Qaiser faults authorities in Punjab. “In the eighteen months that Sajjan ran, we only received one ad from the Pakistan Muslim League–Nawaz (PMLN) government in Punjab. In fact, the Sindh government helped us more. Benazir Bhutto’s [PPP] government in the centre also provided some support.”

The PPP, in fact, had bolstered the hopes of Punjabi activists even in the 1970s. Qaiser describes that decade as a “breath of fresh air” for the Punjabi movement. The Punjabi department at the Punjab University was then set up with Syed as its head. “The plan was to develop it as a research institute where Punjab’s history, culture and literature would be documented and analysed,” says Saqib who was one of the first people to enrol at the department.

Many prominent PPP leaders were among the supporters of Punjabi — Fakhar Zaman being one of them. He joined the PPP in 1970 and rose to lead its cultural wing in 1984. He has authored nearly 40 books – a large number are in Punjabi, including a controversial novel titled Bandiwaan (Prisoner) which was banned in 1978 by General Ziaul Haq’s military regime. It revolves around a prisoner awaiting trial. His crime: “Writing in the mother language.” He is finally executed after delivering an impassioned speech about the importance of regional languages to Pakistani nationalism.
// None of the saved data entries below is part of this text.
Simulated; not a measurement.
{"formula": "RbKNbBr6", "space_group": "P-31c", "property": "Bader charges", "method": {"name": "r²SCAN+rVV10, with Bader's analysis of the density", "program": "our DFT code", "known_error": "In our tests on over 100 crystals, our DFT code's and VASP's mean charges of an element differed by 0.01 e in the median, and by about 0.3 e at most, in perchlorates, where our DFT code's match a calculation with all the electrons."}, "notes": ["A Bader charge is not an oxidation state: in a salt it's usually smaller, and in an alloy it also counts how the atoms share the space.", "Our own script averages the atoms' charges, and gives any maximum of the density on a bond between two like atoms of a non-metal or metalloid to those atoms.", "The remaining notes are on the crystal's structure and ground state.", "Without a U, the gap in r²SCAN+rVV10 of a compound with moments on an open d shell can be several times too narrow.", "r²SCAN+rVV10 can choose the wrong magnetic order, or give one to a crystal that really has none."], "caution": "The crystal's structure or ground state is in some doubt; see the notes after the results.", "structure": {"cell": {"a": 7.875, "c": 12.477}, "sites": [["Rb", "2b", 0, 0, 0], ["K", "2c", "1/3", "2/3", 0.25], ["Nb", "2d", "2/3", "1/3", 0.25], ["Br", "12i", 0.0637, 0.4033, 0.6293]], "relaxed_in": "r²SCAN+rVV10", "starting_structure": "a calculated one from the Alexandria database"}, "values": {"mean_charges_e": {"Rb": 0.86, "K": 0.86, "Nb": 2.0, "Br": -0.62}, "mean_basin_volumes_Å3": {"Rb": 29.4, "K": 22.6, "Nb": 13.4, "Br": 41.7}}, "ground_state": {"method": "r²SCAN+rVV10", "program": "our DFT code", "energy_above_hull_meV_per_atom": 79, "magnetic_order": "ferromagnetic", "kind_of_order_is_decided_in_this_method": false}, "notes_on_the_results": {"notes": ["The basins leave out 6% of the cell, where the density is under 0.001 electrons per bohr³.", "The remaining notes are on the crystal's structure and ground state.", "The magnetic order is undecided, since the lowest states are too close to rank with confidence. The spins lie 7.7 Å or more apart and hardly couple, so they would be paramagnetic at all but the lowest temperatures.", "A distortion to a lower symmetry strains the crystal by up to 0.2% and shifts atoms by up to 0.04 Å, which is averaged out in the structure that is given."]}, "run_times": {"this_property": ["Our DFT code, r²SCAN+rVV10 single point with Bader charges (18 atoms, 60 k-points, spin-polarised): 57 s on 16 vCPUs (Intel Xeon)."]}}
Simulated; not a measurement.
{"formula": "MgGa3", "space_group": "Pm-3m", "property": "Bader charges", "method": {"name": "r²SCAN, with Bader's analysis of the density", "program": "our DFT code", "known_error": "In our tests on over 100 crystals, our DFT code's and VASP's mean charges of an element differed by 0.01 e in the median, and by about 0.3 e at most, in perchlorates, where our DFT code's match a calculation with all the electrons."}, "notes": ["A Bader charge is not an oxidation state: in a salt it's usually smaller, and in an alloy it also counts how the atoms share the space.", "Our own script averages the atoms' charges, and gives any maximum of the density on a bond between two like atoms of a non-metal or metalloid to those atoms.", "Electrons between the atoms, as in an electride, count as an atom's unless the density has a maximum there."], "values": {"mean_charges_e": {"Mg": 1.58, "Ga": -0.53}, "mean_basin_volumes_Å3": {"Mg": 6.2, "Ga": 21.6}}, "structure": {"cell": {"a": 4.144}, "sites": [["Mg", "1a", 0, 0, 0], ["Ga", "3c", 0, 0.5, 0.5]], "relaxed_in": "r²SCAN", "starting_structure": "a calculated one from the Materials Project"}, "ground_state": {"method": "r²SCAN", "program": "our DFT code", "energy_above_hull_meV_per_atom": 78, "magnetic_order": "none"}, "run_times": {"this_property": ["Our DFT code, r²SCAN single point with Bader charges (4 atoms, 3,456 k-points): 8 s on 4 vCPUs (AMD EPYC)."]}}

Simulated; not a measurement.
{"formula": "NaAlAs2O7", "space_group": "P2_1/c", "property": "band gap under pressure", "method": {"name": "r²SCAN, from cells of slightly less and more volume with the shape and atoms relaxed, at 0 K", "program": "dft", "known_error": "In our tests of r²SCAN on nine mostly stiff crystals without moments, the gap's dE/d ln V was on average 1.0 eV from the measured one and its dE/dP 7 meV per GPa, though a soft crystal's error per GPa can be many times that."}, "notes": ["The remaining notes are on the crystal's structure and ground state.", "The gap in r²SCAN is typically 20 to 30% too narrow, by our tests."], "values": {"gap_slope_with_pressure_meV_per_GPa": 38.8, "gap_slope_with_log_volume_eV": -3.44, "least_direct_gap_slope_with_log_volume_eV": -3.48, "hydrostatic_bulk_modulus_GPa": 88.7}, "structure": {"cell": {"a": 6.932, "b": 8.127, "c": 9.558, "beta": 107.58}, "sites": [["Na", "4e", 0.1922, 0.1389, 0.0306], ["Al", "4e", 0.2798, 0.726, 0.9939], ["As", "4e", 0.0568, 0.5358, 0.2024], ["As", "4e", 0.4847, 0.0885, 0.7078], ["O", "4e", 0.073, 0.6831, 0.0844], ["O", "4e", 0.0986, 0.6051, 0.3744], ["O", "4e", 0.1655, 0.5593, 0.8529], ["O", "4e", 0.2319, 0.1254, 0.7128], ["O", "4e", 0.3751, 0.5912, 0.6168], ["O", "4e", 0.4668, 0.5962, 0.1331], ["O", "4e", 0.4797, 0.7448, 0.8962]], "relaxed_in": "r²SCAN", "starting_structure": "a measured one from the Crystallography Open Database"}, "ground_state": {"method": "r²SCAN", "program": "dft", "energy_above_hull_meV_per_atom": 0, "band_gap_eV": 3.94, "magnetic_order": "none"}, "notes_on_the_results": {"notes": ["With 2% less and more volume (steps of 0.02 in ln V), and the shape and atoms relaxed, the pressure changes by +1.85 and −1.70 GPa, which is a bulk modulus of 88.7 GPa. Each 1% of volume changes a by 0.42%, b by 0.39% and c by 0.30%, and the angles too.", "The r²SCAN gap changes by +69 meV when squeezed and by −69 meV when stretched, so dE/d ln V is −3.44 eV and dE/dP is 38.8 meV per GPa.", "The least direct gap changes by +69 meV when squeezed and by −70 meV when stretched, so its dE/d ln V is −3.48 eV and its dE/dP is 39.2 meV per GPa."]}, "run_times": {"this_property": ["r²SCAN relaxation in a fixed cell, 9 runs (44 atoms, 72 k-points): from 33 s (3 steps) to 2.0 min (5 steps) on 16 vCPUs, summing to 9.2 min.", "r²SCAN single point with band energies, 3 runs (44 atoms, 24 k-points, bands at 48 k-points): 13 to 41 s each on 16 vCPUs, summing to 83 s.", "Together these used 2.8 vCPU-hours."]}}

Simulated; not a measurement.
{"formula": "SrLaGa", "space_group": "Pnma", "property": "electric field gradients and quadrupole couplings", "method": {"name": "r²SCAN", "program": "dft", "known_error": "In our tests on 74 crystals, 83 quadrupole couplings of various elements lay typically 10% from the measured ones, and within 25% four times in five, though small ones can be far off."}, "notes": ["The gradients are for atoms at rest. Vzz is the tensor's principal value of largest size. A coupling is the size of eQVzz/h, for the isotope's tabulated quadrupole moment Q (Stone, IAEA, INDC(NDS)-0833, 2021)."], "caution": "Some of these results are doubtful; see the notes after them.", "values": {"sites": {"Sr": {"Vzz_1e21_V_per_m2": -1.48, "asymmetry": 0.64, "isotope": "87Sr", "quadrupole_coupling_size_MHz": 10.9, "highest_NQR_line_MHz": 1.75}, "La": {"Vzz_1e21_V_per_m2": 7.56, "asymmetry": 0.24, "isotope": "139La", "quadrupole_coupling_size_MHz": 37.6, "highest_NQR_line_MHz": 8.02}, "Ga": {"Vzz_1e21_V_per_m2": 1.77, "asymmetry": 0.67, "Vzz_axis": "at 59° to its shortest bond (to La)", "isotope": "69Ga", "quadrupole_coupling_size_MHz": 7.31, "highest_NQR_line_MHz": 3.92}}}, "structure": {"cell": {"a": 8.074, "b": 5.339, "c": 9.183}, "sites": [["Sr", "4c", 0.016, 0.25, 0.1888], ["La", "4c", 0.169, 0.25, 0.5889], ["Ga", "4c", 0.2834, 0.25, 0.9114]], "relaxed_in": "r²SCAN", "starting_structure": "a calculated one from the Alexandria database"}, "ground_state": {"method": "r²SCAN", "program": "dft", "energy_above_hull_meV_per_atom": 8, "magnetic_order": "none"}, "notes_on_the_results": {"notes": ["By Löwdin's projections, Ga's p orbital along the axis of Vzz holds 0.84 electrons, and the two across it 0.88 each on average. These counts move charge from anions to cations, so they compare only between sites with like neighbours, and to about 0.03 electron. In our tests an imbalance of under 0.2 electron followed the gradient poorly.", "At Sr and La, a coarser mesh of k-points may change the gradient by up to a quarter, or by 0.04 × 10²¹ V/m² where it is small.", "The remaining notes are on the crystal's structure and ground state.", "The ground state's bands, in r²SCAN, touch or overlap only slightly, and that functional can close a real gap."]}, "run_times": {"this_property": ["r²SCAN single point with electric field gradients, 2 runs (12 atoms): 12 s (224 k-points) and 26 s (480 k-points) on 16 vCPUs.", "r²SCAN single point (12 atoms, 224 k-points): 20 s on 16 vCPUs (AMD EPYC).", "Together these used 15 vCPU-minutes."]}}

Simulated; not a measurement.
{"formula": "Y3Ni2Rh2Si4", "space_group": "Immm", "property": "relaxed structure and formation energy", "method": {"name": "r²SCAN", "program": "dft", "known_error": "On alloys and other crystals with few anions or none in our tests, it missed measured formation enthalpies by 0.05 eV per atom and volumes by 1.5% on average. Its competing phases and elements may have used any of our builds. Put on one zero, their energies agreed within 0.13 meV per atom in nine of ten, but about one magnetic run in fifty ended in another state."}, "notes": ["A learned potential took the relaxation's first steps, and DFT finished it. No distortion of lower symmetry was looked for, except any that an order of spins or orbitals brings, so the crystal may be unstable against one.", "The hull is built from a list of measured and predicted phases of these elements, in the same method. Most of those were relaxed by a learned potential and then loosely by DFT, which in a few left the potential's cell as it was.", "In our tests the cohesive energies of 22 transition metals missed by 0.4 eV per atom on average, and a compound carries its elements' errors in proportion.", "The states at the Fermi level are averaged over about 0.1 eV.", "A label such as Y1 counts that element's sites, in the structure's order.", "The formation energy is relative to hcp Y (ferromagnetic in r²SCAN, unlike the real metal; the moments lower that metal by about 40 meV per Y atom), ferromagnetic fcc Ni, fcc Rh and diamond Si.", "Our list of phases has no other structure of this formula, so none was compared."], "values": {"formation_energy_eV_per_atom": -1.022, "energy_above_hull_meV_per_atom": 0, "cohesive_energy_eV_per_atom": 5.68, "band_gap_eV": 0.0, "states_at_fermi_level_per_eV_per_atom": 0.42, "unenhanced_sommerfeld_coefficient_mJ_per_K2_per_mol_of_atoms": 1.0, "density_g_per_cm3": 6.16, "volume_Å3_per_atom": 17.2, "magnetic_order": "none", "dimensions_of_bonding": 3, "is_polar": false, "nearest_neighbours_Å": {"Ni–Si": 2.26, "Rh–Si": 2.38, "Y–Si": 2.95, "Y–Ni": 3.03}, "neighbours": {"Y1": "4 Ni at 3.03 Å and 8 Si at 3.09 Å", "Y2": "6 Si (2 at 2.95 and 4 at 3.08 Å), 4 Ni at 3.05 Å and 4 Rh (2 at 3.18 and 2 at 3.20 Å)", "Ni": "3 Si (1 at 2.26 and 2 at 2.28 Å) and 6 Y (2 at 3.03 and 4 at 3.05 Å)", "Rh": "4 Si (2 at 2.38 and 2 at 2.41 Å), 4 Rh at 2.85 Å and 4 Y (2 at 3.18 and 2 at 3.20 Å)", "Si1": "2 Ni at 2.28 Å, 1 Si at 2.40 Å and 6 Y (2 at 2.95 and 4 at 3.09 Å)", "Si2": "1 Ni at 2.26 Å, 4 Rh (2 at 2.38 and 2 at 2.41 Å) and 4 Y at 3.08 Å"}, "shortest_distances_of_other_pairs_Å": {"Y–Y": 3.91}, "lowest_mixture_of_other_formulas": [{"formula": "Y2NiRh2Si3", "space_group": "Amm2", "share_of_atoms": 0.727, "formation_energy_eV_per_atom": -1.076, "structure_is_by_analogy": true}, {"formula": "YNiSi", "space_group": "I4_1md", "share_of_atoms": 0.273, "formation_energy_eV_per_atom": -0.839, "structure_is_by_analogy": true}], "energy_above_that_mixture_meV_per_atom": -10}, "structure": {"cell": {"a": 4.022, "b": 4.036, "c": 23.309}, "sites": [["Y", "2a", 0, 0, 0], ["Y", "4j", 0.5, 0, 0.3561], ["Ni", "4j", 0.5, 0, 0.0971], ["Rh", "4i", 0, 0, 0.2492], ["Si", "4i", 0, 0, 0.4486], ["Si", "4j", 0.5, 0, 0.1942]], "relaxed_in": "r²SCAN", "before_relaxation": {"source": "a guess, made by putting other elements into another crystal's structure, and relaxing or resizing it with learned potentials", "space_group": "Immm", "cell": {"a": 4.018, "b": 4.018, "c": 23.424}, "sites": [["Y", "2a", 0, 0, 0], ["Y", "4j", 0.5, 0, 0.3558], ["Ni", "4j", 0.5, 0, 0.097], ["Rh", "4i", 0, 0, 0.2493], ["Si", "4i", 0, 0, 0.449], ["Si", "4j", 0.5, 0, 0.1937]]}}, "notes_on_the_results": {"notes": ["The relaxed crystal is itself among the listed phases, one built by analogy with a form of Nd₃Ni₂Rh₂Si₄.", "No lower state came from starting with parallel or opposed spins."]}, "run_times": {"relaxation_and_ground_state": ["The learned potential PET-OMat, first guess at the structure, which DFT may not use (11 atoms): 7 s on 4 vCPUs (AMD EPYC).", "r²SCAN single point, 6 runs (11 atoms): from 10 s (200 k-points, light settings) to 35 s (200 k-points, spin-polarised, light settings) on 4 vCPUs (AMD EPYC), summing to 2.2 min.", "r²SCAN single point, 5 runs: from 11 s (11 atoms, 528 k-points) to 24 s (22 atoms, 100 k-points, spin-polarised, light settings) on 16 vCPUs (AMD EPYC), summing to 98 s.", "r²SCAN relaxation (11 atoms, 200 k-points, 6 steps): 13 s on 16 vCPUs (AMD EPYC).", "r²SCAN single point with band energies (11 atoms, 240 k-points, bands at 186 k-points): 13 s on 16 vCPUs (AMD EPYC).", "Together these used 42 vCPU-minutes."]}}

The rise of religious nationalism in the 1920s gave languages a sectarian colour. Urdu was equated to Islam, Hindi to Hinduism and Punjabi to Sikhism

Hanif Ramay’s Punjab Ka Muqadima, first published in 1985, follows a similar thread. His lengthy treatise explains how Punjab “sacrificed” its own language at the altar of Pakistan with disastrous consequences. A Punjab shorn of its identity could not identify with the Bengalis’ love for their mother tongue and moved to crush Bengali nationalism, resulting in the break-up of Pakistan, he pointed out.

Ramay was also among the founding members of the PPP. He served as both the governor and the chief minister of Punjab between 1973 and 1975. He publicly argued that Pakistan’s salvation lay in giving regional languages their rightful place alongside Urdu. His point of view represented a serious departure from what Kalra and Butt term the “Marxist inspired literary methods” of writers like Syed.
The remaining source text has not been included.